The Demosthenes Sock Puppet

dan_brown_lost_symbolTo me, the most salient feature of a Dan Brown novel is the manner in which he ineptly inserts flashbacks in order to provide the reader with necessary background information. I suppose that Brown thinks he is livening up the information by presenting it within the framework of a former lecture. These flashbacks invariably entail unlikely enthusiasm on the part of his audience, including unbridled ejaculations of surprise.

The best example comes in The Da Vinci Code, when Professor Langdon is giving a lecture on the feminine properties of the Mona Lisa to prison inmates. That’s right! And during the lecture, the convicts enthusiastically react to his revelations, as if his visit is the best thing to happen to them since their incarceration.

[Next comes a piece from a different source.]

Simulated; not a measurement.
{"material": "Im-3m Nb(110) on Pmmn CrSBr(001)", "family": "metals on semiconductors and insulators", "design": {"substrate": "CrSBr", "film": "Nb", "fit": 1}, "method": "One abrupt interface between two stoichiometric slabs in vacuum, at 0 K, with the film strained to the substrate. Indices are on the axes of each space group's standard setting. Each crystal was relaxed beforehand in r²SCAN+rVV10 in VASP. The learned potential PET-MAD ranked its faces and endings, and with D3 chose the arrangement, and but for magnetic metals and some other magnets set the film's thinning and inner displacements and each slab's far face, which DFT holds as they are. r²SCAN+rVV10 in our DFT code (PAW, 480 eV, dipole correction) relaxed up to 6 Å on each side of the interface, and the same atoms of each slab alone, for up to three pairs of endings. The values are those of the pair with the highest work of separation less the cost of its two cuts, which is the potential's less what the bare slabs gain in DFT. Band edges are those of the unstrained bulk crystals in HSE06, plus any spin–orbit shift from r²SCAN in VASP, lined up by the atoms' potentials in each slab's middle, and followed to the interface along any field there.", "check_against_measurements": {"summary": "The barriers were compared with published measurements on 249 pairs, whatever face was measured and with a pair's two barriers related by its measured gap, and were 0.45 eV off for electrons and 0.53 for holes (root mean square), with the largest misses on wide gaps. Their differences between two substrates under one metal beat predicting none, though for electrons only narrowly without the gaps of over 5 eV, but those between two metals on one substrate didn't: they were 0.44 eV off against 0.38, though 70% of those measured at 0.2 eV or more had the right sign. The works were compared with those of 62 pairs, mostly from liquid drops on ceramics or glass and then raised by 28% (the median by which the solid metals' calculated surface energies exceed their liquids' measured surface tensions), and were 0.76 J/m² too high on average, most of all on nitrides, SiC and diamond, and their differences were worse than predicting none (1.04 against 0.54 J/m²). The dipole is unchecked. Where two metals' barriers were calculated to differ by 0.65 eV or more, the measured difference was typically a third of that, so a ranking of metals is the calculation's, and may not hold in real contacts. The 25 electron barriers that were calculated at 0.6 eV or less, with 1.5 eV or more for holes, were 0.5 eV too low on average. About a fifth of the library was added after this comparison: most of its magnets, ordered alloys and semimetals, every crystal of over 24 atoms, and those with Pr, Nd or a noble gas. Eleven electron barriers with those metals, seven of them Cr's, were then 0.77 eV off, or 0.43 without Cr on BN, which was 2.2 eV too low. Three more were stopped unfinished.", "properties": {"electron barrier": {"bar": "missed, with an error in a change of substrate of 0.63 eV, against a bar of 0.40 and 1.31 for predicting no change", "least_change_taken_as_resolved": "0.65 eV"}, "hole barrier": {"bar": "missed, with an error in a change of substrate of 0.80 eV, against a bar of 0.40 and 1.71 for predicting no change", "least_change_taken_as_resolved": "0.8 eV"}}, "failed": {"a barrier's change between two metals on one substrate": "an error of 0.44 eV, against a bar of 0.40 and 0.38 for predicting no change", "work of separation": "an error in a change of 1.04 J/m², against a bar of 0.45 and 0.54 for predicting no change"}}, "known_limit": "Against measurements of liquid metals on crystals with a gap, this method's works of separation did worse than predicting no change. They are those of ideal, clean faces, and can be many times the measured ones, above all on diamond, SiC and nitrides.", "warnings": ["HSE06 can miss a magnet's gap by over 1 eV. It makes those of iron(III)'s and chromium(III)'s oxides too wide, and those of manganese(II)'s compounds too narrow.", "Nothing tests how far the two crystals would react in time, or whether this interface could be grown. Other faces, endings or oxygen contents can give very different values."], "substrate": {"formula": "CrSBr", "space_group": "Pmmn", "lattice_lengths_A": [3.525, 4.746, 7.974], "face": "(001)", "cells_in_the_ending": 1, "outer_planes_before_relaxing": "Br, Cr at 1.8 Å, S at 2.2 Å", "on_the_relaxed_bare_face": "each element's outermost atom lies at a depth of 0.0 Å for Br, 1.8 Å for Cr and 2.2 Å for S", "hse06_gap_eV": 1.73, "r2scan_rvv10_gap_without_spin_orbit_coupling_eV": 0.89, "spin_orbit_coupling_included": true, "bare_ionisation_energy_eV": 6.88, "bare_electron_affinity_eV": 5.15}, "film": {"formula": "Nb", "space_group": "Im-3m", "lattice_lengths_A": [3.294, 3.294, 3.294], "face": "(110)", "cells_in_the_ending": 1, "outer_planes_before_relaxing": "Nb, Nb at 2.3 Å", "note": "The lattice lengths are the unstrained crystal's, and the bare levels the strained film's.", "bare_work_function_eV": 4.72}, "fit": "9 cells of Nb(110) on 4 of CrSBr(001), with [1-11] along [210], in 66.9 Å² and 117 atoms; the film is strained by +0.9% and −4.0% in the plane and +2.7% along its normal", "values": {"electron_barrier_eV": 0.37, "hole_barrier_eV": 1.36, "work_of_separation_J_per_m2": 0.81, "shortest_distance_across_A": 2.75, "interface_dipole_eV": -0.8}, "standard_errors": {}, "definitions": {"electron_barrier_eV": "The substrate's conduction edge less the Fermi level.", "hole_barrier_eV": "The Fermi level less the substrate's valence edge.", "work_of_separation_J_per_m2": "The energy to part the interface into two relaxed slabs, with the film still strained.", "shortest_distance_across_A": "The shortest distance between an atom of the substrate and one of the film.", "interface_dipole_eV": "How far joining raises the film's levels against the substrate's, from where a common vacuum level puts them."}, "search": ["the learned potential PET-MAD, with D3's dispersion, relaxed 32 placings, and has a work of separation of 0.40 J/m² for this one", "CrSBr ends, before relaxing and in one cell of its face, in Br, Cr at 1.8 Å, S at 2.2 Å", "the potential has no spin, and was given Al in place of Cr", "in the search, magnetic CrSBr kept its bulk's structure throughout"], "other_endings": [], "bonding": "shortest distance across 2.75 Å (Nb–Br, the film's atom first); contacts within 1.17 times their covalent radii and 0.7 Å of both atoms' shortest: Nb–Br 12.0 per nm² at 2.75–3.30 Å", "magnetism": ["bulk CrSBr is ferromagnetic, with 3.1 µB on Cr and 3.0 µB for each formula unit, which came lowest from 7 collinear starts in VASP's r²SCAN before it was relaxed, though another nearly ties with it; longer and non-collinear orders weren't tried, and the real crystal's may differ", "in our DFT code's spheres, which differ from VASP's, its magnetic atoms nearest the interface have 3.0 µB on Cr, against 2.8 µB on Cr at the bare face; inside the slab they have 2.8 µB on Cr", "CrSBr's spin–orbit shifts are for one arbitrary direction of its spins", "with spins started as in the bulk, the joined cell has 74.5 µB, and its parts 72.0"], "moments_of_the_structures_atoms_bohr_magnetons": [-0.0, 2.78, -0.11, -0.11, 2.78, -0.0, -0.0, 2.78, -0.11, -0.11, 2.78, -0.0, -0.01, 2.9, -0.13, -0.09, 3.03, -0.0, -0.0, 2.78, -0.11, -0.11, 2.78, -0.0, -0.0, 2.78, -0.11, -0.11, 2.78, -0.0, -0.01, 2.9, -0.12, -0.09, 3.03, -0.01, -0.0, 2.78, -0.11, -0.11, 2.78, -0.0, -0.0, 2.78, -0.11, -0.11, 2.78, -0.0, -0.01, 2.9, -0.13, -0.09, 3.0, -0.0, -0.0, 2.78, -0.11, -0.11, 2.78, -0.0, -0.0, 2.78, -0.11, -0.11, 2.78, -0.0, -0.01, 2.9, -0.12, -0.09, 3.03, -0.01, 0.0, 0.0, 0.01, 0.01, -0.01, 0.01, 0.0, -0.0, -0.0, 0.07, 0.01, 0.0, 0.01, -0.0, 0.05, 0.0, 0.0, 0.01, 0.01, -0.0, 0.01, 0.0, 0.01, 0.0, 0.02, 0.01, 0.01, -0.0, 0.0, 0.08, 0.0, 0.0, -0.0, 0.01, 0.01, 0.0, 0.01, -0.0, 0.0, 0.02, -0.0, 0.0, 0.01, 0.0, -0.02], "structure": {"cell_A": [[7.051, 4.746, 0.0], [-7.051, 4.746, 0.0], [0.0, 0.0, 48.0]], "symbols": "Br Cr S S Cr Br Br Cr S S Cr Br Br Cr S S Cr Br Br Cr S S Cr Br Br Cr S S Cr Br Br Cr S S Cr Br Br Cr S S Cr Br Br Cr S S Cr Br Br Cr S S Cr Br Br Cr S S Cr Br Br Cr S S Cr Br Br Cr S S Cr Br Nb Nb Nb Nb Nb Nb Nb Nb Nb Nb Nb Nb Nb Nb Nb Nb Nb Nb Nb Nb Nb Nb Nb Nb Nb Nb Nb Nb Nb Nb Nb Nb Nb Nb Nb Nb Nb Nb Nb Nb Nb Nb Nb Nb Nb", "substrate_atoms": 72, "positions_from_the_learned_potential_A": [[-3.53, 7.12, 7.11], [-1.76, 7.12, 8.89], [-1.76, 4.75, 9.29], [-3.53, 7.12, 10.5], [-3.53, 4.75, 10.91], [-1.76, 4.75, 12.68], [-3.53, 7.12, 15.09], [-1.76, 7.12, 16.86], [-1.76, 4.75, 17.27], [-3.53, 7.12, 18.48], [-3.53, 4.75, 18.88], [-1.76, 4.75, 20.66], [-3.53, 7.12, 23.06], [-1.76, 7.12, 24.84], [-1.76, 4.75, 25.24], [-3.53, 7.12, 26.45], [-3.53, 4.75, 26.85], [-1.76, 4.75, 28.63], [0.0, 2.37, 7.11], [1.76, 2.37, 8.89], [-5.29, 4.75, 9.29], [0.0, 2.37, 10.5], [0.0, 0.0, 10.91], [-5.29, 4.75, 12.68], [0.0, 2.37, 15.09], [1.76, 2.37, 16.86], [-5.29, 4.75, 17.27], [0.0, 2.37, 18.48], [0.0, 0.0, 18.88], [-5.29, 4.75, 20.66], [0.0, 2.37, 23.06], [1.76, 2.37, 24.84], [-5.29, 4.75, 25.24], [0.0, 2.37, 26.45], [0.0, 0.0, 26.85], [-5.29, 4.75, 28.63], [0.0, 7.12, 7.11], [1.76, 7.12, 8.89], [1.76, 4.75, 9.29], [0.0, 7.12, 10.5], [0.0, 4.75, 10.91], [1.76, 4.75, 12.68], [0.0, 7.12, 15.09], [1.76, 7.12, 16.86], [1.76, 4.75, 17.27], [0.0, 7.12, 18.48], [0.0, 4.75, 18.88], [1.76, 4.75, 20.66], [0.0, 7.12, 23.06], [1.76, 7.12, 24.84], [1.76, 4.75, 25.24], [0.0, 7.12, 26.45], [0.0, 4.75, 26.85], [1.76, 4.75, 28.63], [3.53, 7.12, 7.11], [-1.76, 2.37, 8.89], [5.29, 4.75, 9.29], [3.53, 7.12, 10.5], [3.53, 4.75, 10.91], [5.29, 4.75, 12.68], [3.53, 7.12, 15.09], [-1.76, 2.37, 16.86], [5.29, 4.75, 17.27], [3.53, 7.12, 18.48], [3.53, 4.75, 18.88], [5.29, 4.75, 20.66], [3.53, 7.12, 23.06], [-1.76, 2.37, 24.84], [5.29, 4.75, 25.24], [3.53, 7.12, 26.45], [3.53, 4.75, 26.85], [5.29, 4.75, 28.63], [1.96, 7.56, 40.89], [3.53, 7.03, 38.61], [1.96, 7.56, 36.21], [3.52, 7.03, 33.8], [1.97, 7.59, 31.54], [-2.74, 4.4, 40.89], [-1.17, 3.87, 38.61], [-2.74, 4.39, 36.21], [-1.18, 3.86, 33.81], [-2.68, 4.4, 31.43], [-0.39, 5.98, 40.89], [1.18, 5.45, 38.61], [-0.39, 5.98, 36.21], [1.18, 5.47, 33.82], [-0.4, 6.06, 31.58], [-1.96, 1.76, 40.89], [-0.39, 1.23, 38.61], [-1.96, 1.76, 36.21], [-0.4, 1.22, 33.81], [-1.98, 1.74, 31.52], [0.39, 3.35, 40.89], [1.96, 2.82, 38.61], [0.39, 3.34, 36.21], [1.95, 2.81, 33.84], [0.38, 3.28, 31.62], [2.74, 4.93, 40.89], [4.31, 4.4, 38.61], [2.74, 4.92, 36.21], [4.31, 4.41, 33.81], [2.67, 4.92, 31.43], [-1.18, 8.62, 40.89], [0.39, 8.09, 38.61], [-1.17, 8.61, 36.21], [0.41, 8.11, 33.82], [-1.19, 8.63, 31.42], [-5.88, 5.45, 40.89], [-4.31, 4.92, 38.61], [-5.87, 5.45, 36.21], [-4.31, 4.91, 33.82], [-5.86, 5.46, 31.41], [-3.53, 7.04, 40.89], [-1.96, 6.51, 38.61], [-3.52, 7.03, 36.21], [-1.94, 6.52, 33.83], [-3.53, 7.04, 31.68]], "relaxed_positions_A": [[-3.53, 7.12, 7.11], [-1.76, 7.12, 8.89], [-1.76, 4.75, 9.29], [-3.53, 7.12, 10.5], [-3.53, 4.75, 10.91], [-1.76, 4.75, 12.68], [-3.53, 7.12, 15.09], [-1.76, 7.12, 16.86], [-1.76, 4.75, 17.27], [-3.53, 7.12, 18.48], [-3.53, 4.75, 18.88], [-1.76, 4.75, 20.66], [-3.53, 7.12, 23.06], [-1.76, 7.12, 24.86], [-1.76, 4.74, 25.2], [-3.53, 7.12, 26.53], [-3.51, 4.75, 26.77], [-1.75, 4.84, 28.8], [0.0, 2.37, 7.11], [1.76, 2.37, 8.89], [-5.29, 4.75, 9.29], [0.0, 2.37, 10.5], [0.0, 0.0, 10.91], [-5.29, 4.75, 12.68], [0.0, 2.37, 15.09], [1.76, 2.37, 16.86], [-5.29, 4.75, 17.27], [0.0, 2.37, 18.48], [0.0, 0.0, 18.88], [-5.29, 4.75, 20.66], [0.0, 2.37, 23.06], [1.76, 2.37, 24.86], [-5.29, 4.75, 25.22], [0.01, 2.37, 26.52], [0.0, -0.0, 26.8], [-5.29, 4.55, 28.79], [0.0, 7.12, 7.11], [1.76, 7.12, 8.89], [1.76, 4.75, 9.29], [0.0, 7.12, 10.5], [0.0, 4.75, 10.91], [1.76, 4.75, 12.68], [0.0, 7.12, 15.09], [1.76, 7.12, 16.86], [1.76, 4.75, 17.27], [0.0, 7.12, 18.48], [0.0, 4.75, 18.88], [1.76, 4.75, 20.66], [0.0, 7.12, 23.06], [1.76, 7.12, 24.86], [1.76, 4.75, 25.19], [-0.01, 7.12, 26.52], [-0.0, 4.74, 26.74], [1.75, 4.71, 28.78], [3.53, 7.12, 7.11], [-1.76, 2.37, 8.89], [5.29, 4.75, 9.29], [3.53, 7.12, 10.5], [3.53, 4.75, 10.91], [5.29, 4.75, 12.68], [3.53, 7.12, 15.09], [-1.76, 2.37, 16.86], [5.29, 4.75, 17.27], [3.53, 7.12, 18.48], [3.53, 4.75, 18.88], [5.29, 4.75, 20.66], [3.53, 7.12, 23.06], [-1.76, 2.37, 24.86], [5.29, 4.75, 25.22], [3.53, 7.12, 26.52], [3.51, 4.74, 26.78], [5.3, 4.9, 28.8], [1.95, 7.57, 40.8], [3.52, 7.04, 38.52], [1.96, 7.56, 36.12], [3.52, 7.04, 33.7], [1.97, 7.59, 31.32], [-2.75, 4.41, 40.8], [-1.18, 3.88, 38.52], [-2.74, 4.4, 36.12], [-1.17, 3.86, 33.69], [-2.73, 4.35, 31.34], [-0.4, 5.99, 40.8], [1.17, 5.46, 38.52], [-0.39, 5.98, 36.12], [1.17, 5.47, 33.7], [-0.43, 6.08, 31.39], [-1.96, 1.77, 40.8], [-0.39, 1.24, 38.52], [-1.96, 1.76, 36.12], [-0.4, 1.23, 33.72], [-1.98, 1.74, 31.32], [0.39, 3.35, 40.8], [1.96, 2.82, 38.52], [0.39, 3.34, 36.12], [1.95, 2.82, 33.74], [0.42, 3.25, 31.41], [2.74, 4.93, 40.8], [4.31, 4.4, 38.52], [2.74, 4.93, 36.12], [4.31, 4.41, 33.73], [2.73, 4.94, 31.34], [-1.18, 8.62, 40.8], [0.39, 8.09, 38.52], [-1.18, 8.62, 36.12], [0.4, 8.1, 33.71], [-1.19, 8.58, 31.33], [-5.88, 5.46, 40.8], [-4.31, 4.93, 38.52], [-5.88, 5.45, 36.12], [-4.31, 4.91, 33.72], [-5.86, 5.5, 31.34], [-3.53, 7.04, 40.8], [-1.96, 6.51, 38.52], [-3.53, 7.04, 36.12], [-1.96, 6.51, 33.73], [-3.52, 7.05, 31.46]], "largest_force_eV_per_A": 0.068}, "notes_on_the_results": {"warnings": ["Real CrSBr is an antiferromagnet, whose ferromagnetic layers alternate in direction."]}, "run_times": ["structure search with the learned potential PET-MAD and D3 (117 atoms): 97 s on 16 vCPUs (AMD EPYC).", "r²SCAN+rVV10 potentials and edges of a bulk crystal in our DFT code (6 atoms): 9 s on 16 vCPUs (AMD EPYC).", "HSE06 band edges of a bulk crystal in our DFT code (6 atoms): 20 s on 16 vCPUs (Intel Xeon).", "r²SCAN+rVV10 relaxation of a slab in our DFT code, 3 runs (45 to 117 atoms): 30 to 1,069 s each on 16 vCPUs (Intel Xeon).", "r²SCAN+rVV10 single point of a slab in our DFT code (117 atoms): 490 s on 60 vCPUs (Intel Xeon).", "r²SCAN+rVV10 single point of a slab in our DFT code, 2 runs (45 to 72 atoms): 46 to 80 s each on 16 vCPUs (Intel Xeon)."]}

Chapter 6 provides the first example in The Lost Symbol. During his first lecture of the year in his Occult Symbols course, as he introduces the hidden iconography of Washington D.C., students yell out “Awesome,” they hang on his every word, laugh at his every joke, and even recognize Masonic rituals when presented with slides.

These flashback lectures–I am sure there will be more of them in the chapters ahead–are so inauthentic as to border on the absurd. Robert Langdon has the charisma of a dirty sock puppet, yet in every situation, he is welcomed like a modern day Demosthenes.

Every one of these flashbacks is so awkward as to induce nausea. But I soldier on.